Hiding the hard work
The snowy weather that lies beyond the office window today may have put a temporary stop to our upland path repairs, but it won't keep me from spreading an important message about the sustainable and yet largely hidden work that we do on the Lake District fells.
Room with a view
Set in front of a hazy backdrop of distant fells are snowclad pines and larch, standing like winter watchmen on the nearby field boundary. Hardy Herdwick tups bend double against the blizzard. A bramble bush that resembles an icy web of spiders' threads harbours a confused pair of blue tits that had begun an early attempt at a nest in the previous week’s unnaturally warm weather.
This winter ‘onding’ (old northern English dialect for heavy snowfall) puts a dampener not only to the usual hustle and bustle of the valley but also to the pace of our work.
Not your average winter
Standard winter work for an upland ranger is off the fell tops and down in the relative shelter of the valleys. This year is a little different.
We’re building tree cages in which to plant the forests of the future up at the top end of the Langstrath valley, alongside constructing a handful of small experimental sheep exclosures atop Thorneythwaite fell which will help us monitor what happens to the vegetation when grazing pressure is reduced.
If you’re thinking both of these projects have a certain ‘uplandy’ feel to them you’d be right and this means it's too dangerous for us to attempt in today's snowy conditions, hence why I'm sharing my reflections instead.
The importance of appearing idle
One lesson that is at the forefront of my mind may sound a little strange; it is the importance of appearing idle. There's no other job I can think of where so much work is put into making it look like you have done absolutely nothing! We even return to check our previous work occasionally to make sure it still looks like we were never there in the first place. When we meet visitors on the paths, they are often confused, simply thinking the paths are as old as the hills never realising our new repairs are beneath their feet. That’s when you know you’re doing a good job.
30 million boots
In order for the Lakes to remain the special landscape that we know and love, the paths that cross it must be maintained - we have upward of 15 million visitors a year, that’s a potential 30 million boots!
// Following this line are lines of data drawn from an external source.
{"compound": "monoclinic hafnia", "space_group": "P2_1/c", "system": "hafnium vacancy defect next to an oxygen vacancy defect, charge -1, spin 1/2, on the O site with 3 Hf at a mean 2.08 Å, about C1 symmetry, nucleus: O with 2 Hf at 2.12 to 2.19 Å, with the most spin", "method": "DD-PBE0 on HSE06 geometries", "remark": "this charge is never the stable one", "isotropic hyperfine interaction with the oxygen-17 nucleus [MHz]": -43.3, "anisotropic ¹⁷O hyperfine coupling constant b (A∥ = a + 2b) [MHz]": -128, "¹⁷O nuclear quadrupole coupling e²Qq/h [MHz]": -15.1, "integrated spin magnetization in the atom's Voronoi volume [electrons]": 0.876}
{"compound": "alpha-quartz SiO2", "space_group": "P3221", "system": "F on O's site next to a vacancy of Si, charge 0, spin 1/2, about C1 symmetry, nucleus: O with 1 Si at 1.65 Å, with the most spin", "method": "PBEsol on HSE06 geometries", "isotropic hyperfine interaction with the oxygen-17 nucleus [MHz]": -20.9, "anisotropic ¹⁷O hyperfine coupling constant b (A∥ = a + 2b) [MHz]": -118, "¹⁷O nuclear quadrupole coupling e²Qq/h [MHz]": -13.6, "integrated spin magnetization in the atom's Voronoi volume [electrons]": 0.817}
{"compound": "α-Al2O3", "space_group": "R-3c", "system": "Cu on Al's site, charge +1, spin 1/2, about C1 symmetry, nucleus: O with 3 Al at 1.88 to 1.98 Å and 1 Cu at 1.99 Å, 1.99 Å from the atom with the most spin", "method": "HSE06 hybrid DFT", "isotropic hyperfine interaction with the oxygen-17 nucleus [MHz]": -42.0, "anisotropic ¹⁷O hyperfine coupling constant b (A∥ = a + 2b) [MHz]": -31.3, "¹⁷O nuclear quadrupole coupling e²Qq/h [MHz]": -4.35, "η": 0.74, "integrated spin magnetization in the atom's Voronoi volume [electrons]": 0.177, "s contribution to the site's PAW-sphere spin magnetisation [electrons]": 0.006}
{"compound": "alpha-quartz germania", "system": "oxygen vacancy defect, charge +1, spin 1/2, about C1 symmetry, nucleus: O with 2 Ge at 1.74 to 1.76 Å, 1.76 Å from the atom with the most spin", "method": "PBEsol on HSE06 geometries", "remark": "this charge is never the stable one", "isotropic hyperfine interaction with the oxygen-17 nucleus [MHz]": -76.8, "anisotropic ¹⁷O hyperfine coupling constant b (A∥ = a + 2b) [MHz]": -12.4, "¹⁷O nuclear quadrupole coupling e²Qq/h [MHz]": -7.49, "integrated spin magnetization in the atom's Voronoi volume [electrons]": 0.081}
{"compound": "tetragonal SrTiO3", "space_group": "I4/mcm", "system": "Mg on Ti's site, charge -1, spin 1/2, about C1 symmetry, nucleus: O with 2 Ti at 1.98 to 2.11 Å and 3 Sr at 2.68 to 2.79 Å, 2.38 Å from the atom with the most spin", "method": "HSE06 hybrid DFT", "remark": "this charge is never the stable one; some of the distortion may be the host's own", "isotropic hyperfine interaction with the oxygen-17 nucleus [MHz]": -44.8, "anisotropic ¹⁷O hyperfine coupling constant b (A∥ = a + 2b) [MHz]": -68.0, "¹⁷O nuclear quadrupole coupling e²Qq/h [MHz]": -7.37, "η": 0.31, "integrated spin magnetization in the atom's Voronoi volume [electrons]": 0.430, "s contribution to the site's PAW-sphere spin magnetisation [electrons]": 0.009}
{"compound": "tetragonal rutile tin dioxide", "system": "substitutional magnesium impurity at the tin site, charge +1, spin 3/2, about Cs symmetry, nucleus: O with 2 Sn at 2.16 to 2.18 Å and 1 Mg at 2.22 Å, with the most spin, mean of 3 alike", "method": "HSE06 hybrid DFT", "remark": "a lower, rearranged state exists; the ground state is unsure", "isotropic hyperfine interaction with the oxygen-17 nucleus [MHz]": -17.1, "anisotropic ¹⁷O hyperfine coupling constant b (A∥ = a + 2b) [MHz]": -44.3, "¹⁷O nuclear quadrupole coupling e²Qq/h [MHz]": -14.1, "η": 0.27, "integrated spin magnetization in the atom's Voronoi volume [electrons]": 0.923, "s contribution to the site's PAW-sphere spin magnetisation [electrons]": 0.013}
{"compound": "gallium arsenide", "system": "substitutional oxygen impurity at the arsenic site next to a gallium vacancy defect, charge 0, spin 1, about Cs symmetry, nucleus: O with 3 Ga at 2.00 Å, part of the defect, 4.43 Å from the atom with the most spin", "method": "PBEsol on HSE06 geometries", "isotropic hyperfine interaction with the oxygen-17 nucleus [MHz]": -0.42, "anisotropic ¹⁷O hyperfine coupling constant b (A∥ = a + 2b) [MHz]": 0.24, "¹⁷O nuclear quadrupole coupling e²Qq/h [MHz]": 7.18, "integrated spin magnetization in the atom's Voronoi volume [electrons]": 0.006}
{"compound": "monoclinic IGZO", "space_group": "P2/m", "system": "zinc antisite on the gallium site next to a zinc antisite on the gallium site, Ga and Zn ordered in rows, charge -1, spin 1/2, about Cs symmetry, nucleus: O with 1 Zn at 1.98 Å and 3 In at 2.17 Å, 2.87 Å from the atom with the most spin", "method": "DD-PBE0 on HSE06 geometries", "isotropic hyperfine interaction with the oxygen-17 nucleus [MHz]": -5.43, "anisotropic ¹⁷O hyperfine coupling constant b (A∥ = a + 2b) [MHz]": -5.88, "¹⁷O nuclear quadrupole coupling e²Qq/h [MHz]": -0.25, "integrated spin magnetization in the atom's Voronoi volume [electrons]": 0.031}
{"compound": "monoclinic HZO", "space_group": "Pc", "system": "substitutional aluminum impurity at the zirconium site, polar orthorhombic phase, Hf and Zr in alternate (001) planes, charge 0, spin 1/2, about C1 symmetry, nucleus: O with 1 Al at 1.99 Å, 1 Zr at 2.04 Å and 1 Hf at 2.15 Å, 2.45 Å from the atom with the most spin", "method": "PBEsol on HSE06 geometries", "remark": "a lower, rearranged state exists", "isotropic hyperfine interaction with the oxygen-17 nucleus [MHz]": -16.9, "anisotropic ¹⁷O hyperfine coupling constant b (A∥ = a + 2b) [MHz]": -27.4, "¹⁷O nuclear quadrupole coupling e²Qq/h [MHz]": -2.04, "integrated spin magnetization in the atom's Voronoi volume [electrons]": 0.175}
{"compound": "zinc oxide", "system": "substitutional indium impurity at the zinc site next to a zinc vacancy defect, charge +1, spin 1, about Cs symmetry, nucleus: O with 4 Zn at 1.96 to 1.98 Å, 3.02 Å from the atom with the most spin, mean of 2 alike", "method": "DD-PBE0 on HSE06 geometries", "isotropic hyperfine interaction with the oxygen-17 nucleus [MHz]": -1.77, "anisotropic ¹⁷O hyperfine coupling constant b (A∥ = a + 2b) [MHz]": -2.89, "¹⁷O nuclear quadrupole coupling e²Qq/h [MHz]": -0.59, "integrated spin magnetization in the atom's Voronoi volume [electrons]": 0.031}
{"compound": "anatase (titanium dioxide)", "system": "substitutional nitrogen impurity at the oxygen site next to hydrogen at an interstitial site, charge +1, spin 1/2, about Cs symmetry, nucleus: O with 3 Ti at 1.92 to 2.05 Å, 2.55 Å from the atom with the most spin, mean of 2 alike", "method": "PBEsol on HSE06 geometries", "remark": "this charge is never the stable one", "isotropic hyperfine interaction with the oxygen-17 nucleus [MHz]": -11.2, "anisotropic ¹⁷O hyperfine coupling constant b (A∥ = a + 2b) [MHz]": -10.6, "¹⁷O nuclear quadrupole coupling e²Qq/h [MHz]": 1.54, "integrated spin magnetization in the atom's Voronoi volume [electrons]": 0.067}
{"compound": "magnesium oxide", "system": "substitutional boron impurity at the magnesium site, charge 0, spin 1/2, about C3v symmetry, nucleus: O with 5 Mg at 1.96 to 2.06 Å, 2.76 Å from the atom with the most spin, mean of 3 alike", "method": "r²SCAN on HSE06 geometries", "remark": "in a test radical the isotropic part was over 25% off the all-electron value", "isotropic hyperfine interaction with the oxygen-17 nucleus [MHz]": -43.7, "anisotropic ¹⁷O hyperfine coupling constant b (A∥ = a + 2b) [MHz]": -4.89}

This causes a lot of wear and tear with erosion further increased by the ever reliable weather.
Any repair work must have the minimum amount of impact on the landscape with the maximum amount sustainability; it must also 'fit' the surrounding landscape without detracting from the view and provide the walker with enough of a visual incentive to stick to the path.
Our job, the more I think of it, is a fine balance of many opposing factors.
Our part in this long cherished landscape will always be necessary so long as it continues to be walked, ran, biked, rode, swam, farmed and loved by a worldwide collective of outdoor enthusiasts and peace seekers.
We’ll soon be hand-filling bags of stone for the coming season of path repairs again, so if you see one of our bags on your travels spare a thought for the seldom-seen folk that fixed the path on which you tread, taking care to make sure it looks like they were never there.